Extracted text ->
Segment Open

Data archiving philosophy questions (LONG)

The111 · Jun 1, 2010

Looking for critique on my thought process here, and a few unanswered questions regarding data corruption.

As a photographer and videographer I generate a sizeable amount of data very quickly, data that I want to last a lifetime. For years I archived it on optical discs in triplicate (2 copies stored at home, 1 away from home), but this grows increasingly impractical for many reasons, and I also still fear data dropout from the optical medium over time (everyone has had burned discs go bad).

Segment Closed

Instructions to follow ->
Using the post on data archiving philosophy, answer these short questions.
1. On what kind of medium did the poster archive data for years?
2. How many of the copies were stored away from home?
3. How long does the poster want the data to last?

Data to examine ->

Segment Open

Relaxed structures: AgGaTe2

One point defect at a time was put into AgGaTe2: Ga vacancy; Te-on-Ga antisite; Te vacancy (next to 1 Ag and 3 Ga). The perfect cell has 28 atoms. Its lattice was held, and the atoms relaxed.

AgGaTe2 (R3m), relaxed in r2SCAN+SOC:
{"group": "R3m", "cell": {"a": 4.481, "c": 21.651}, "sites": [["Ag", "3a", 0, 0, 0.9994], ["Ga", "3a", 0, 0, 0.4871], ["Te", "3a", 0, 0, 0.3696], ["Te", "3a", 0, 0, 0.8692]]}

A neutral Ga vacancy in AgGaTe2 (R3m), 28-atom cell, relaxed in r2SCAN:
{"group": "R3", "cell": {"a": 11.845, "c": 21.657}, "sites": [["Ag", "3a", 0, 0, 0.5709], ["Ag", "9b", 0.0486, 0.2432, 0.2347], ["Ag", "9b", 0.1548, 0.708, 0.5717], ["Ga", "9b", 0.0379, 0.2386, 0.727], ["Ga", "9b", 0.1497, 0.7226, 0.0586], ["Te", "3a", 0, 0, 0.4386], ["Te", "3a", 0, 0, 0.961], ["Te", "9b", 0.0489, 0.2471, 0.1044], ["Te", "9b", 0.054, 0.2415, 0.6078], ["Te", "9b", 0.1372, 0.7069, 0.4396], ["Te", "9b", 0.1428, 0.7141, 0.9391]]}

A neutral Ga vacancy in AgGaTe2 (R3m), 28-atom cell, relaxed in PBEsol:
{"group": "R3", "cell": {"a": 11.755, "c": 21.347}, "sites": [["Ag", "3a", 0, 0, 0.8577], ["Ag", "9b", 0.0413, 0.8214, 0.5228], ["Ag", "9b", 0.1387, 0.4246, 0.8614], ["Ga", "9b", 0.055, 0.8149, 0.036], ["Ga", "9b", 0.1333, 0.4276, 0.368], ["Te", "3a", 0, 0, 0.4658], ["Te", "3a", 0, 0, 0.9886], ["Te", "9b", 0.0409, 0.805, 0.6539], ["Te", "9b", 0.0465, 0.8088, 0.1575], ["Te", "9b", 0.1398, 0.4254, 0.9913], ["Te", "9b", 0.1452, 0.425, 0.4892]]}

A neutral Te-on-Ga antisite in AgGaTe2 (R3m), 28-atom cell, relaxed in r2SCAN:
28
Lattice="-4.477 -5.1696 -7.2192 6.7155 -1.2924 -7.2192 2.2385 -6.462 7.2192" pbc="T T T"
Te 1.688 -6.29 -11.668
Te 4.414 -7.647 -8.084
Te 2.274 -3.891 -8.039
Te -0.07 -7.795 -7.873
Ag 2.239 -9.093 -7.284
Ag 0.036 -5.171 -7.27
Ag 4.457 -5.154 -6.999
Te 0.547 -4.958 -4.475
Te 2.169 -8.981 -4.394
Te 4.619 -5.214 -4.254
Te -2.261 -5.561 -3.511
Ga 4.326 -10.306 -3.357
Ga -0.073 -10.417 -3.301
Ga 6.839 -6.669 -3.334
Ga 2.405 -6.474 -3.278
Ga 0.017 -2.591 -3.292
Ga 4.322 -2.643 -3.196
Te 6.685 -6.525 -0.788
Te -0.001 -10.366 -0.737
Te 2.229 -6.525 -0.747
Te -0.011 -2.653 -0.737
Ag -0.099 -7.742 -0.086
Ag -0.013 -0.051 -0.037
Ag 4.462 -7.801 0.086
Ag 2.192 -3.977 0.144
Te -0.076 -7.897 2.8
Te 4.45 -7.78 2.902
Te 2.231 -4.147 2.912

A neutral Te-on-Ga antisite in AgGaTe2 (R3m), 28-atom cell, relaxed in PBEsol:
28
Lattice="-4.4429 -5.1302 -7.1155 6.6644 -1.2826 -7.1155 2.2215 -6.4128 7.1155" pbc="T T T"
Te 1.674 -6.26 -11.542
Te 4.386 -7.597 -7.951
Te 2.257 -3.869 -7.887
Te -0.068 -7.741 -7.724
Ag 2.227 -9.016 -7.169
Ag 0.023 -5.138 -7.179
Ag 4.425 -5.124 -6.909
Te 2.167 -8.934 -4.353
Te 0.566 -4.914 -4.449
Te 4.567 -5.189 -4.207
Te -2.224 -5.492 -3.487
Ga -0.059 -10.334 -3.283
Ga 4.32 -10.257 -3.317
Ga 6.783 -6.606 -3.302
Ga 2.379 -6.454 -3.221
Ga -0.013 -2.578 -3.247
Ga 4.278 -2.642 -3.157
Te -0.003 -10.283 -0.71
Te 2.207 -6.464 -0.683
Te 6.628 -6.467 -0.75
Te -0.011 -2.634 -0.685
Ag -0.097 -7.685 -0.078
Ag -0.014 -0.045 -0.058
Ag 4.426 -7.745 0.074
Ag 2.176 -3.934 0.173
Te -0.074 -7.834 2.732
Te 4.405 -7.727 2.837
Te 2.213 -4.027 2.899

A neutral Te vacancy (next to 1 Ag and 3 Ga) in AgGaTe2 (R3m), 28-atom cell, relaxed in r2SCAN:
{"group": "R3", "cell": {"a": 11.845, "c": 21.657}, "sites": [["Ag", "3a", 0, 0, 0.305], ["Ag", "9b", 0.039, 0.2244, 0.949], ["Ag", "9b", 0.1446, 0.7138, 0.2804], ["Ga", "3a", 0, 0, 0.7745], ["Ga", "9b", 0.051, 0.2366, 0.4393], ["Ga", "9b", 0.1816, 0.7079, 0.7809], ["Te", "3a", 0, 0, 0.6554], ["Te", "9b", 0.0394, 0.2348, 0.8184], ["Te", "9b", 0.0455, 0.2431, 0.3192], ["Te", "9b", 0.1355, 0.7087, 0.6585], ["Te", "9b", 0.1452, 0.7169, 0.1501]]}

A neutral Te vacancy (next to 1 Ag and 3 Ga) in AgGaTe2 (R3m), 28-atom cell, relaxed in PBEsol:
{"group": "R3", "cell": {"a": 11.755, "c": 21.347}, "sites": [["Ag", "3a", 0, 0, 0.4091], ["Ag", "9b", 0.0452, 0.8092, 0.1003], ["Ag", "9b", 0.146, 0.4397, 0.4333], ["Ga", "3a", 0, 0, 0.9389], ["Ga", "9b", 0.0386, 0.8587, 0.5992], ["Ga", "9b", 0.1483, 0.4305, 0.9402], ["Te", "3a", 0, 0, 0.0603], ["Te", "9b", 0.0417, 0.8043, 0.7233], ["Te", "9b", 0.0518, 0.8093, 0.2302], ["Te", "9b", 0.1365, 0.4233, 0.0626], ["Te", "9b", 0.1381, 0.428, 0.5627]]}

A neutral Te vacancy (next to 1 Ag and 3 Ga) in AgGaTe2 (R3m), 28-atom cell, relaxed in r2SCAN+SOC:
{"group": "R3", "cell": {"a": 11.855, "c": 21.651}, "sites": [["Ag", "3a", 0, 0, 0.6955], ["Ag", "9b", 0.0456, 0.8101, 0.3865], ["Ag", "9b", 0.1472, 0.4419, 0.7182], ["Ga", "3a", 0, 0, 0.2252], ["Ga", "9b", 0.0407, 0.8512, 0.8849], ["Ga", "9b", 0.1484, 0.4303, 0.2272], ["Te", "3a", 0, 0, 0.3447], ["Te", "9b", 0.0415, 0.8025, 0.0078], ["Te", "9b", 0.0508, 0.8123, 0.5167], ["Te", "9b", 0.136, 0.4232, 0.3476], ["Te", "9b", 0.1377, 0.4323, 0.8486]]}
Relaxed structures: TlO4Cl

Films of TlO4Cl with (001) faces were cut to different thicknesses. Each has the bulk's composition, and bare surfaces. The in-plane lattice was held at the bulk's, and all atoms relaxed.

TlO4Cl (Pnma), relaxed in HSE06:
{"group": "Pnma", "cell": {"a": 9.502, "b": 5.934, "c": 7.683}, "sites": [["Cl", "4c", 0.0698, 0.25, 0.6905], ["O", "4c", 0.0642, 0.75, 0.3942], ["O", "4c", 0.1818, 0.25, 0.5646], ["O", "8d", 0.0824, 0.0521, 0.7993], ["Tl", "4c", 0.1794, 0.25, 0.1672]]}

TlO4Cl (Pnma), relaxed in PBEsol:
{"group": "Pnma", "cell": {"a": 9.282, "b": 5.748, "c": 7.494}, "sites": [["Cl", "4c", 0.0708, 0.25, 0.6913], ["O", "4c", 0.0673, 0.75, 0.3982], ["O", "4c", 0.1884, 0.25, 0.5623], ["O", "8d", 0.0832, 0.043, 0.8048], ["Tl", "4c", 0.179, 0.25, 0.1654]]}

TlO4Cl (Pnma), relaxed in r2SCAN:
{"group": "Pnma", "cell": {"a": 9.296, "b": 5.756, "c": 7.484}, "sites": [["Cl", "4c", 0.0713, 0.25, 0.6907], ["O", "4c", 0.0646, 0.75, 0.4019], ["O", "4c", 0.1899, 0.25, 0.5647], ["O", "8d", 0.0819, 0.0445, 0.8039], ["Tl", "4c", 0.1789, 0.25, 0.1665]]}

The (001) surface of TlO4Cl (Pnma), 3.7 Å film, relaxed in HSE06:
12
Lattice="9.5118 0 0 0 5.9242 0 0 0 15.8153" pbc="T T F"
O 7.658 4.443 6.634
O 0.51 4.443 6.655
O 4.07 3.26 7.523
Cl 8.833 4.443 7.453
O 4.07 5.627 7.523
Tl 1.696 1.481 7.917
Tl 6.452 1.481 7.899
O 8.826 3.26 8.293
O 8.826 5.627 8.293
Cl 4.077 4.443 8.362
O 2.902 4.443 9.181
O 5.266 4.443 9.16

The (001) surface of TlO4Cl (Pnma), 3.7 Å film, relaxed in PBEsol:
12
Lattice="9.2813 0 0 0 5.7484 0 0 0 15.8153" pbc="T T F"
O 0.534 4.311 6.704
O 7.419 4.311 6.707
O 3.979 3.113 7.439
O 3.979 5.51 7.439
Cl 8.618 4.311 7.523
Tl 1.657 1.437 7.901
Tl 6.297 1.437 7.914
Cl 3.978 4.311 8.292
O 8.62 3.113 8.376
O 8.62 5.51 8.376
O 2.779 4.311 9.109
O 5.175 4.311 9.112

The (001) surface of TlO4Cl (Pnma), 3.7 Å film, relaxed in r2SCAN:
12
Lattice="9.2978 0 0 0 5.7573 0 0 0 15.8153" pbc="T T F"
O 7.452 4.318 6.743
O 0.536 4.318 6.769
O 3.976 3.127 7.396
O 3.976 5.509 7.396
Cl 8.634 4.318 7.572
Tl 1.66 1.439 7.942
Tl 6.309 1.439 7.874
Cl 3.985 4.318 8.243
O 8.624 3.127 8.419
O 8.624 5.509 8.419
O 5.185 4.318 9.046
O 2.803 4.318 9.072

The (001) surface of TlO4Cl (Pnma), 7.5 Å film, relaxed in HSE06:
24
Lattice="9.5118 0 0 0 5.9242 0 0 0 19.563" pbc="T T F"
O 7.709 4.443 6.51
O 0.532 4.443 6.858
Tl 6.384 1.481 7.433
O 4.004 3.265 7.523
Cl 8.762 4.443 7.478
O 4.004 5.622 7.523
O 8.632 3.267 8.327
Cl 4.097 4.443 8.344
O 8.632 5.62 8.327
Tl 1.684 1.481 8.523
O 5.348 4.443 9.047
O 3.001 4.443 9.288
O 6.511 1.481 10.275
O 4.164 1.481 10.516
Tl 7.828 4.443 11.04
O 0.88 0.305 11.236
Cl 5.414 1.481 11.219
O 0.88 2.657 11.236
O 5.508 0.303 12.04
O 5.508 2.66 12.04
Cl 0.75 1.481 12.085
Tl 3.128 4.443 12.13
O 8.98 1.481 12.705
O 1.802 1.481 13.053

The (001) surface of TlO4Cl (Pnma), 7.5 Å film, relaxed in PBEsol:
24
Lattice="9.2813 0 0 0 5.7484 0 0 0 19.563" pbc="T T F"
O 7.487 4.311 6.553
O 0.575 4.311 6.883
Tl 6.246 1.437 7.495
O 3.892 3.118 7.523
Cl 8.565 4.311 7.519
O 3.892 5.505 7.523
O 8.439 3.119 8.386
Cl 3.987 4.311 8.355
O 8.439 5.503 8.386
Tl 1.643 1.437 8.589
O 5.252 4.311 9.071
O 2.87 4.311 9.308
O 6.411 1.437 10.255
O 4.029 1.437 10.492
Tl 7.638 4.311 10.974
O 0.843 0.245 11.178
Cl 5.294 1.437 11.208
O 0.843 2.629 11.178
O 5.389 0.244 12.04
Cl 0.716 1.437 12.044
O 5.389 2.63 12.04
Tl 3.036 4.311 12.068
O 8.706 1.437 12.68
O 1.795 1.437 13.01

The (001) surface of TlO4Cl (Pnma), 7.5 Å film, relaxed in r2SCAN:
24
Lattice="9.2978 0 0 0 5.7573 0 0 0 19.563" pbc="T T F"
O 7.526 4.318 6.582
O 0.576 4.318 6.97
Tl 6.262 1.439 7.451
O 3.919 3.132 7.556
Cl 8.573 4.318 7.573
O 3.919 5.504 7.556
O 8.427 3.133 8.428
Cl 4.007 4.318 8.386
O 8.427 5.503 8.428
Tl 1.646 1.439 8.523
O 5.263 4.318 9.104
O 2.893 4.318 9.327
O 6.405 1.439 10.236
O 4.035 1.439 10.459
Tl 7.651 4.318 11.04
O 0.871 0.254 11.135
O 0.871 2.625 11.135
Cl 5.291 1.439 11.177
O 5.379 0.253 12.008
Cl 0.725 1.439 11.99
O 5.379 2.625 12.008
Tl 3.036 4.318 12.112
O 8.721 1.439 12.593
O 1.771 1.439 12.981

The (001) surface of TlO4Cl (Pnma), 11.2 Å film, relaxed in HSE06:
36
Lattice="9.5118 0 0 0 5.9242 0 0 0 23.3108" pbc="T T F"
O 7.723 4.443 6.462
O 0.555 4.443 6.75
Tl 6.423 1.481 7.367
Cl 8.802 4.443 7.404
O 4.049 3.263 7.502
O 4.049 5.623 7.502
O 8.692 3.265 8.251
Cl 4.115 4.443 8.329
O 8.692 5.621 8.251
Tl 1.732 1.481 8.456
O 5.347 4.443 9.063
O 2.994 4.443 9.236
O 6.464 1.481 10.243
O 4.137 1.481 10.623
Tl 7.837 4.443 11.023
O 0.814 0.308 11.237
Cl 5.425 1.481 11.241
O 0.814 2.654 11.237
O 5.57 0.308 12.073
Cl 0.669 1.481 12.069
O 5.57 2.654 12.073
Tl 3.081 4.443 12.288
O 8.893 1.481 12.688
O 1.708 1.481 13.068
O 7.75 4.443 14.074
O 0.591 4.443 14.247
Tl 6.488 1.481 14.854
Cl 8.871 4.443 14.982
O 3.936 3.265 15.06
O 3.936 5.621 15.06
O 8.805 3.263 15.809
O 8.805 5.623 15.809
Tl 1.667 1.481 15.944
Cl 4.046 4.443 15.907
O 5.311 4.443 16.561
O 2.967 4.443 16.849

The (001) surface of TlO4Cl (Pnma), 11.2 Å film, relaxed in PBEsol:
36
Lattice="9.2813 0 0 0 5.7484 0 0 0 23.3108" pbc="T T F"
O 7.512 4.311 6.538
O 0.603 4.311 6.86
Tl 6.266 1.437 7.472
O 3.909 3.116 7.539
Cl 8.595 4.311 7.502
O 3.909 5.506 7.539
O 8.473 3.118 8.364
Cl 3.996 4.311 8.376
O 8.473 5.505 8.364
Tl 1.678 1.437 8.552
O 5.264 4.311 9.089
O 2.88 4.311 9.321
O 6.398 1.437 10.268
O 4.027 1.437 10.574
Tl 7.64 4.311 11.012
O 0.792 0.249 11.219
Cl 5.309 1.437 11.242
O 0.792 2.625 11.219
O 5.432 0.249 12.091
Cl 0.668 1.437 12.068
O 5.432 2.625 12.091
Tl 2.999 4.311 12.299
O 8.667 1.437 12.737
O 1.758 1.437 13.043
O 7.521 4.311 13.99
O 0.623 4.311 14.221
Tl 6.318 1.437 14.758
O 3.832 3.118 14.947
Cl 8.637 4.311 14.934
O 3.832 5.505 14.947
Tl 1.625 1.437 15.839
O 8.55 3.116 15.772
Cl 3.954 4.311 15.809
O 8.55 5.506 15.772
O 5.244 4.311 16.451
O 2.872 4.311 16.773

The (001) surface of TlO4Cl (Pnma), 11.2 Å film, relaxed in r2SCAN:
36
Lattice="9.2978 0 0 0 5.7573 0 0 0 23.3108" pbc="T T F"
O 7.538 4.318 6.575
O 0.599 4.318 6.905
Tl 6.29 1.439 7.437
Cl 8.611 4.318 7.54
O 3.94 3.13 7.561
O 3.94 5.506 7.561
O 8.485 3.131 8.394
Cl 4.002 4.318 8.395
O 8.485 5.505 8.394
Tl 1.679 1.439 8.544
O 5.239 4.318 9.145
O 2.864 4.318 9.301
O 6.394 1.439 10.259
O 4.037 1.439 10.575
Tl 7.659 4.318 11.055
O 0.793 0.259 11.232
Cl 5.318 1.439 11.235
O 0.793 2.62 11.232
O 5.442 0.259 12.079
Cl 0.669 1.439 12.076
O 5.442 2.62 12.079
Tl 3.01 4.318 12.256
O 8.686 1.439 12.736
O 1.745 1.439 13.052
O 7.513 4.318 14.01
O 0.59 4.318 14.166
Tl 6.328 1.439 14.767
O 3.836 3.131 14.917
Cl 8.651 4.318 14.916
O 3.836 5.505 14.917
O 8.589 3.13 15.75
O 8.589 5.506 15.75
Cl 3.962 4.318 15.771
Tl 1.641 1.439 15.874
O 5.248 4.318 16.406
O 2.89 4.318 16.736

Segment Closed

Task output ->
1. Optical discs
2. One
3. A lifetime